### [Requirement]
Having read the listing below, repeat it exactly.

### [Material provided]

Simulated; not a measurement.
{"formula": "Nb12In3Al", "space_group": "Pmmm", "property": "Bader charges", "method": {"name": "r²SCAN, with Bader's analysis of the density", "program": "our DFT code", "known_error": "In our tests on over 100 crystals, our DFT code's and VASP's mean charges of an element differed by 0.01 e in the median, and by about 0.3 e at most, in perchlorates, where our DFT code's match a calculation with all the electrons."}, "notes": ["Sites are numbered by element in the order of the structure's list, and are given only where an element's atoms differ by 0.05 e or more.", "A Bader charge is not an oxidation state: in a salt it's usually smaller, and in an alloy it also counts how the atoms share the space.", "Our own script averages the atoms' charges, and gives any maximum of the density on a bond between two like atoms of a non-metal or metalloid to those atoms.", "Electrons between the atoms, as in an electride, count as an atom's unless the density has a maximum there."], "values": {"mean_charges_e": {"Nb": 0.21, "In": -0.81, "Al": -0.05}, "charges_of_unlike_sites_e": {"Nb1": 0.25, "Nb2": 0.14, "Nb3": 0.29, "Nb4": 0.16, "Nb5": 0.2, "In1": -0.77, "In2": -0.84}, "mean_basin_volumes_Å3": {"Nb": 18.1, "In": 20.8, "Al": 14.7}}, "structure": {"cell": {"a": 5.273, "b": 5.284, "c": 10.553}, "sites": [["Nb", "2i", 0.2461, 0, 0], ["Nb", "2j", 0.2635, 0, 0.5], ["Nb", "2r", 0, 0.5, 0.1263], ["Nb", "2r", 0, 0.5, 0.3795], ["Nb", "4v", 0.5, 0.2548, 0.258], ["In", "1f", 0.5, 0.5, 0], ["In", "2q", 0, 0, 0.2508], ["Al", "1h", 0.5, 0.5, 0.5]], "relaxed_in": "r²SCAN", "starting_structure": "a calculated one from the Alexandria database"}, "ground_state": {"method": "r²SCAN", "program": "our DFT code", "energy_above_hull_meV_per_atom": 33, "magnetic_order": "none"}, "run_times": {"this_property": ["Our DFT code, r²SCAN single point with Bader charges (16 atoms, 294 k-points): 25 s on 16 vCPUs (Intel Xeon)."]}}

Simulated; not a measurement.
{"formula": "SnSb2O6", "space_group": "P-31m", "property": "large polarons", "method": {"name": "r²SCAN, by Fröhlich's model and Feynman's solution of it, from the band masses, the Born charges and the vibrations at Γ", "program": "dft", "known_error": "In our tests on six simple semiconductors and halides, the electrons' coupling lay within 20% of the value that follows from measurements in five (listed by Devreese, arXiv:cond-mat/0004497) and was half of it in CuCl (whose measured phonon we took from memory), and holes, edges of d or f bands and compounds of Pb, Bi or Po weren't tested."}, "notes": ["Spin–orbit coupling is left out. Where an edge is made of the levels of Sn or Sb, other than s levels, it can change that carrier's mass severalfold, and the other values change with the mass.", "Masses are in electron masses, at the polar phonons' energy from each band edge, and α is the Fröhlich coupling. The model leaves out short-range forces, which can trap a carrier whatever its α.", "Here k is in the reciprocal vectors of the cell that is given.", "The remaining notes are on the crystal's structure and ground state.", "The gap in r²SCAN is typically 20 to 30% too narrow, by our tests."], "structure": {"cell": {"a": 5.313, "c": 5.267}, "sites": [["Sn", "1a", 0, 0, 0], ["Sb", "2d", "1/3", "2/3", 0.5], ["O", "6k", 0.3753, 0, 0.2914]], "relaxed_in": "r²SCAN", "starting_structure": "a calculated one from the Alexandria database"}, "values": {"electron_frohlich_coupling": 2.27, "electron_polaron_binding_meV": 94, "electron_polaron_mass_m_e": 0.59, "hole_frohlich_coupling": 2.95, "hole_polaron_binding_meV": 123, "hole_polaron_mass_m_e": 1.2, "mean_longitudinal_polar_phonon_meV": 40}, "ground_state": {"method": "r²SCAN", "program": "dft", "energy_above_hull_meV_per_atom": 161, "magnetic_order": "none"}, "notes_on_the_results": {"notes": ["ε∞ is 4.65 and ε₀ is 36.2, and 1/ε∞ − 1/ε₀, as a mean over directions, is 0.187. The longitudinal polar modes that screen most lie between 14 and 82 meV. One mean stands for them only roughly.", "Electrons, at A: the conductivity mass is 0.38, and α uses ⟨√m⟩² = 0.38. Summed over the polar modes, α is 2.27, and with a mean phonon of 40 meV the length √(ħ/2mω) is 15.9 Å. The polaron is bound by 93.9 meV, and its mass is 0.59.", "Holes, at a point near k = (0.33, 0.33, 0.18): the conductivity mass is 0.63, and α uses ⟨√m⟩² = 0.64. Summed over the polar modes, α is 2.95, and with a mean phonon of 40 meV the length √(ħ/2mω) is 12.2 Å. The polaron is bound by 123 meV, and its mass is 1.2."]}, "run_times": {"this_property": ["r²SCAN DFPT Γ-point phonons, permittivity and Born charges with their ground state (9 atoms, 5×5×5 k-mesh, further k-points of its own for the field's response): 29 s on 16 vCPUs (Intel Xeon).", "r²SCAN DFPT Γ-point phonons with their ground state (9 atoms, 8×8×8 k-mesh): 48 s on 16 vCPUs (Intel Xeon).", "r²SCAN single point with band energies, 3 runs (9 atoms, 81 k-points): from 7 s (bands at 1 k-point) to 18 s (bands at 196 k-points) on 4 vCPUs (Intel Xeon), summing to 37 s.", "Together these used 23 vCPU-minutes."]}}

### [Answer to this exercise]
Simulated; not a measurement.
{"formula": "Nb12In3Al", "space_group": "Pmmm", "property": "Bader charges", "method": {"name": "r²SCAN, with Bader's analysis of the density", "program": "our DFT code", "known_error": "In our tests on over 100 crystals, our DFT code's and VASP's mean charges of an element differed by 0.01 e in the median, and by about 0.3 e at most, in perchlorates, where our DFT code's match a calculation with all the electrons."}, "notes": ["Sites are numbered by element in the order of the structure's list, and are given only where an element's atoms differ by 0.05 e or more.", "A Bader charge is not an oxidation state: in a salt it's usually smaller, and in an alloy it also counts how the atoms share the space.", "Our own script averages the atoms' charges, and gives any maximum of the density on a bond between two like atoms of a non-metal or metalloid to those atoms.", "Electrons between the atoms, as in an electride, count as an atom's unless the density has a maximum there."], "values": {"mean_charges_e": {"Nb": 0.21, "In": -0.81, "Al": -0.05}, "charges_of_unlike_sites_e": {"Nb1": 0.25, "Nb2": 0.14, "Nb3": 0.29, "Nb4": 0.16, "Nb5": 0.2, "In1": -0.77, "In2": -0.84}, "mean_basin_volumes_Å3": {"Nb": 18.1, "In": 20.8, "Al": 14.7}}, "structure": {"cell": {"a": 5.273, "b": 5.284, "c": 10.553}, "sites": [["Nb", "2i", 0.2461, 0, 0], ["Nb", "2j", 0.2635, 0, 0.5], ["Nb", "2r", 0, 0.5, 0.1263], ["Nb", "2r", 0, 0.5, 0.3795], ["Nb", "4v", 0.5, 0.2548, 0.258], ["In", "1f", 0.5, 0.5, 0], ["In", "2q", 0, 0, 0.2508], ["Al", "1h", 0.5, 0.5, 0.5]], "relaxed_in": "r²SCAN", "starting_structure": "a calculated one from the Alexandria database"}, "ground_state": {"method": "r²SCAN", "program": "our DFT code", "energy_above_hull_meV_per_atom": 33, "magnetic_order": "none"}, "run_times": {"this_property": ["Our DFT code, r²SCAN single point with Bader charges (16 atoms, 294 k-points): 25 s on 16 vCPUs (Intel Xeon)."]}}

Simulated; not a measurement.
{"formula": "SnSb2O6", "space_group": "P-31m", "property": "large polarons", "method": {"name": "r²SCAN, by Fröhlich's model and Feynman's solution of it, from the band masses, the Born charges and the vibrations at Γ", "program": "dft", "known_error": "In our tests on six simple semiconductors and halides, the electrons' coupling lay within 20% of the value that follows from measurements in five (listed by Devreese, arXiv:cond-mat/0004497) and was half of it in CuCl (whose measured phonon we took from memory), and holes, edges of d or f bands and compounds of Pb, Bi or Po weren't tested."}, "notes": ["Spin–orbit coupling is left out. Where an edge is made of the levels of Sn or Sb, other than s levels, it can change that carrier's mass severalfold, and the other values change with the mass.", "Masses are in electron masses, at the polar phonons' energy from each band edge, and α is the Fröhlich coupling. The model leaves out short-range forces, which can trap a carrier whatever its α.", "Here k is in the reciprocal vectors of the cell that is given.", "The remaining notes are on the crystal's structure and ground state.", "The gap in r²SCAN is typically 20 to 30% too narrow, by our tests."], "structure": {"cell": {"a": 5.313, "c": 5.267}, "sites": [["Sn", "1a", 0, 0, 0], ["Sb", "2d", "1/3", "2/3", 0.5], ["O", "6k", 0.3753, 0, 0.2914]], "relaxed_in": "r²SCAN", "starting_structure": "a calculated one from the Alexandria database"}, "values": {"electron_frohlich_coupling": 2.27, "electron_polaron_binding_meV": 94, "electron_polaron_mass_m_e": 0.59, "hole_frohlich_coupling": 2.95, "hole_polaron_binding_meV": 123, "hole_polaron_mass_m_e": 1.2, "mean_longitudinal_polar_phonon_meV": 40}, "ground_state": {"method": "r²SCAN", "program": "dft", "energy_above_hull_meV_per_atom": 161, "magnetic_order": "none"}, "notes_on_the_results": {"notes": ["ε∞ is 4.65 and ε₀ is 36.2, and 1/ε∞ − 1/ε₀, as a mean over directions, is 0.187. The longitudinal polar modes that screen most lie between 14 and 82 meV. One mean stands for them only roughly.", "Electrons, at A: the conductivity mass is 0.38, and α uses ⟨√m⟩² = 0.38. Summed over the polar modes, α is 2.27, and with a mean phonon of 40 meV the length √(ħ/2mω) is 15.9 Å. The polaron is bound by 93.9 meV, and its mass is 0.59.", "Holes, at a point near k = (0.33, 0.33, 0.18): the conductivity mass is 0.63, and α uses ⟨√m⟩² = 0.64. Summed over the polar modes, α is 2.95, and with a mean phonon of 40 meV the length √(ħ/2mω) is 12.2 Å. The polaron is bound by 123 meV, and its mass is 1.2."]}, "run_times": {"this_property": ["r²SCAN DFPT Γ-point phonons, permittivity and Born charges with their ground state (9 atoms, 5×5×5 k-mesh, further k-points of its own for the field's response): 29 s on 16 vCPUs (Intel Xeon).", "r²SCAN DFPT Γ-point phonons with their ground state (9 atoms, 8×8×8 k-mesh): 48 s on 16 vCPUs (Intel Xeon).", "r²SCAN single point with band energies, 3 runs (9 atoms, 81 k-points): from 7 s (bands at 1 k-point) to 18 s (bands at 196 k-points) on 4 vCPUs (Intel Xeon), summing to 37 s.", "Together these used 23 vCPU-minutes."]}}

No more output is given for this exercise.